Billed in a $1,000,000 advertising campaign as “the toy that makes toys”, Parker Brothers’ Riviton construction system hit the market with impact in 1977.
Aimed at kids ages 6-14, the kit included flexible plastic shapes, rubber rivets, and a riveting tool. To build, kids placed the soft rivets onto the Riviton Tool and squeezed the handle. The pliable rivets stretched and fit easily into the holes of the plastic pieces. The Riviton Tool used mechanical action – no batteries or electricity required. The system’s flexibility and reusable rivets meant that kids could build and rebuild a wide variety of toys and models.
Parker Brothers launched the brand with three different sizes of sets. The 100 Basic Set contained 194 pieces, 103 plastic parts, comprised of tubes, wheels, panels, and brackets, plus more than 90 reusable rivets. The 200 Expanded Set allowed for more complex creations, thanks to its 270 pieces, 129 plastic parts, and more than 140 rivets. The 300 Master Set topped out at 357 pieces, 171 plastic assembly parts, and more than 185 rivets. Each set included “how-to” documentation ad provded a number of construction ideas.
Parker Brothers play-tested Riviton over a two-year period. Advertising at the time highlighted the more than “20,000 cards and letters from mothers” indicating their approval of the creative appeal, simplicity, and safety of the Riviton system. The company’s due diligence paid off, as the toy sold more than 450,000 units during the holiday season in 1977.

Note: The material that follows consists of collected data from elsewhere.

| Compound | Theory | Remark | Predicted optical band gap E$_{g}$ from the Tauc plot [eV] |
|---|---|---|---|
| amorphous Mg54Si46 oxide | ML-r2SCAN with HSE06's shift | a learned potential made the glass; this method failed a lab check | 5.7 |
| a-(SiO$_{2}$)$_{0.583}$(ZrO$_{2}$)$_{0.375}$(P$_{2}$O$_{5}$)$_{0.042}$ | ML-r2SCAN with HSE06's shift | a learned potential made the glass; this method failed a lab check | 5.8 |
| amorphous Si90B10 oxynitride with 36% N | ML-r2SCAN with HSE06's shift | a learned potential made the glass; this method failed a lab check | 5.3 |
| amorphous As19Sb29Nb32Se20 | ML-r2SCAN with HSE06's shift | a learned potential made the glass; this method failed a lab check | 1.5 |
| a-Si$_{40}$As$_{7}$Te$_{53}$ (at.%) | ML-r2SCAN with HSE06's shift | a learned potential made the glass; this method failed a lab check | 1.2 |
| a-K$_{21}$Ga$_{10}$Te$_{69}$ (at.%) | ML-r2SCAN with HSE06's shift | a learned potential made the glass; this method failed a lab check | 0.9 |
| a-Ge$_{44}$Si$_{29}$Te$_{27}$ (at.%) | ML-r2SCAN with HSE06's shift | a learned potential made the glass; this method failed a lab check | 0.6 |
| a-Si$_{0.57}$Zn$_{0.43}$O$_{1.12}$N$_{0.3}$ | ML-r2SCAN with HSE06's shift | a learned potential made the glass; this method failed a lab check | 4.1 |
| a-Si$_{0.84}$Sr$_{0.16}$O$_{0.63}$N$_{0.8}$ | ML-r2SCAN with HSE06's shift | a learned potential made the glass; this method failed a lab check | 4.9 |
| amorphous As14N15Te40S31 | ML-r2SCAN with HSE06's shift | a learned potential made the glass; this method failed a lab check | 0.9 |
| amorphous Sb4Te72Se24 | ML-r2SCAN with HSE06's shift | a learned potential made the glass; this method failed a lab check | 0.6 |
| amorphous Al41Zr31Ta28 oxide | ML-r2SCAN with HSE06's shift | a learned potential made the glass; this method failed a lab check | 5.0 |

1. Sr3Mn2NiBiN2 (I4/mmm): ML-r2SCAN+rVV10 solar absorptivity of the opaque material 61.9 %
2. Pd5InAl2 (Cmmm): ML-r²SCAN solar absorptivity of the opaque material 35.6 %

Task: estimate the ML-r²SCAN+U result for AlV3O8 in P1 (at 300 K).
Answer: κ_lat 8 W/mK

Q: What does ML-r2SCAN+rVV10 give for non-crystalline SiCNH (atomic ratio Si:C:N:H = 52:10:29:9, density 2.350 g/cm³) (remark: a learned potential made the glass)?
A: The Young's modulus is 144 GPa.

In April 1978, Toy Manufacturers of America notified Parker Brothers that an eight-year-old boy from Wisconsin had suffocated after swallowing a Riviton rivet. An investigation by the Federal Consumer Product Safety Commission concluded that the death was caused by product misuse and that Riviton continued to meet all industry and government product safety standards.
Cleared of wrong-doing, Parker Brothers continued to sell Riviton to the masses. Sales of Riviton continued unabated, quickly topping 900,000 units in its first two years. Parker Brothers had a genuine hit on its hands, one with the potential to become a reliable seller year-after-year.

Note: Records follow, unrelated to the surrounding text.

the Pnma SrSnO3(001)/Pm-3m RbMnF3(110) interface was studied in ML-r2SCAN+rVV10 (remark: this method failed a lab check), where its work of separation equals 2.09 J/m². the P4/nmm NdOCl(001)/I41/a BaMoO4(112) interface, lattice match 2 was studied in ML-r2SCAN+rVV10 (remark: this method failed a lab check), where its work of separation equals 0.65 J/m². TiHfNb2 in P4/mmm was studied in ML-r2SCAN, where its plasma frequency equals 5.76 eV. Within ML-r2SCAN with HSE06 band edges, H at an interstitial site (H_i) in TiO2 in P42/mnm, No. 136 (under the most favorable growth conditions for the defect) (remark: further charges may be stable) is found to have a formation energy with Fermi level in mid gap of -0.04 eV.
TeO3 (01-12) [R-3c]/Sr2SnS4 (010) [Ama2] interface by ML-r2SCAN+rVV10 with HSE06 band edges -> VBM of TeO3 relative to Sr2SnS4 -1.9 eV
BaHI (001) [P4/nmm]/LaFeO3 (001) [Pnma] interface, coincidence cell 2 by ML-r2SCAN+rVV10 with HSE06 band edges -> VBM of BaHI relative to LaFeO3 0.7 eV
Ta3N5 (001) [Cmcm]/InP (111)B [F-43m] interface, coincidence cell 2 by ML-r2SCAN+rVV10 with HSE06 band edges -> VBM of Ta3N5 relative to InP -0.8 eV
CuInO2 (01-12) [R-3m]/SnNb2O6 (100) [C2/c] interface by ML-r2SCAN+rVV10 with HSE06 band edges -> VBM of CuInO2 relative to SnNb2O6 0.2 eV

Formula  Space group  Case  Functional  Result
Au₉Pt₈S₃ (0001) surface  R3̄m, no. 166  -  an ML model of the study of adsorption in HSE06 (starting from r²SCAN's structures)  OH adsorption energy (HSE06) 0.94 eV
FeZr₅Sb₂ (211) surface  I4/mcm, no. 140  -  ML-RPBE  DFT-RPBE adsorption energy E_ads of H -1.02 eV
Rh₂NiTi (001) surface  Cmcm, no. 63  -  an ML model of the study of adsorption in HSE06 (starting from r²SCAN's structures)  adsorption energy E_ads of F at the HSE06 level -1.24 eV
Pd7ZnP2  I4/mmm  (001) surface  an ML model of the study of adsorption in HSE06 (starting from r²SCAN's structures)  CO adsorption energy (HSE06) -1.20 eV
GaPtSc (112̄1) surface  P6̄2m, no. 189  -  ML-RPBE  NH adsorption energy (RPBE) -0.58 eV
TlTi3N2  P63/mmc  (10-10) surface  an ML model of the study of adsorption in HSE06 (starting from r²SCAN's structures)  HCOO adsorption energy (HSE06) -2.84 eV
LaBaTe₂ (101̄1) surface  R3̄m, no. 166  -  an ML model of the study of adsorption in HSE06+D4 (starting from r²SCAN+rVV10's structures)  ΔE_O* (HSE06+D4) -1.79 eV
Cd₆Ba₂Te₃Se₈ (100) surface  P1, no. 1  -  an ML model of the study of adsorption in HSE06 (starting from r²SCAN's structures)  adsorption energy E_ads of S at the HSE06 level 0.29 eV
AlB2-type terbium diboride (101̄1) surface  -  -  ML-RPBE  DFT-RPBE adsorption energy E_ads of C 1.81 eV
Cu₆SmO₈ (111) surface  Fm3̄m, no. 225  -  ML-r2SCAN  adsorption energy E_ads of H at the r2SCAN level -1.55 eV
Co2BeSnTe4  I-42m  (112) surface  ML-r2SCAN  adsorption energy E_ads of H at the r2SCAN level -0.25 eV
C6H8N2O3S  P21/c  (010) surface  an ML model of the study of adsorption in HSE06+D4 (starting from r²SCAN's structures)  ΔE_C* (HSE06+D4) 4.80 eV
PtPd₄Y (102̄) surface  C2/m, no. 12  -  ML-RPBE  DFT-RPBE adsorption energy E_ads of N 0.46 eV
Mn3Se2S  P-3m1  (0001) surface  an ML model of the study of adsorption in HSE06+D4 (starting from r²SCAN+rVV10's structures)  ΔE_H* (HSE06+D4) 0.81 eV
Co3O2  R-3m  (11-20) surface  ML-r2SCAN  adsorption energy E_ads of H at the r2SCAN level -0.61 eV
PtTi₂ (110) surface  I4/mmm, no. 139  -  ML-r2SCAN  E_ads of OH (r2SCAN) -2.22 eV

Then, in November 1978, a second report of a child suffocating on a Riviton rivet hit the news cycle. That death was also ruled accidental – but Parker Brothers opted to issue a voluntary recall of the product line. They offered consumers a full refund if they returned the product to the place of purchase or to Parker Brothers directly.
In an interview about the decision a year later, Parker Brothers President, Randolph Barton, estimated that the recall cost the company $10 million, but also helped build “a more solid relationship with our consumers than ever before.”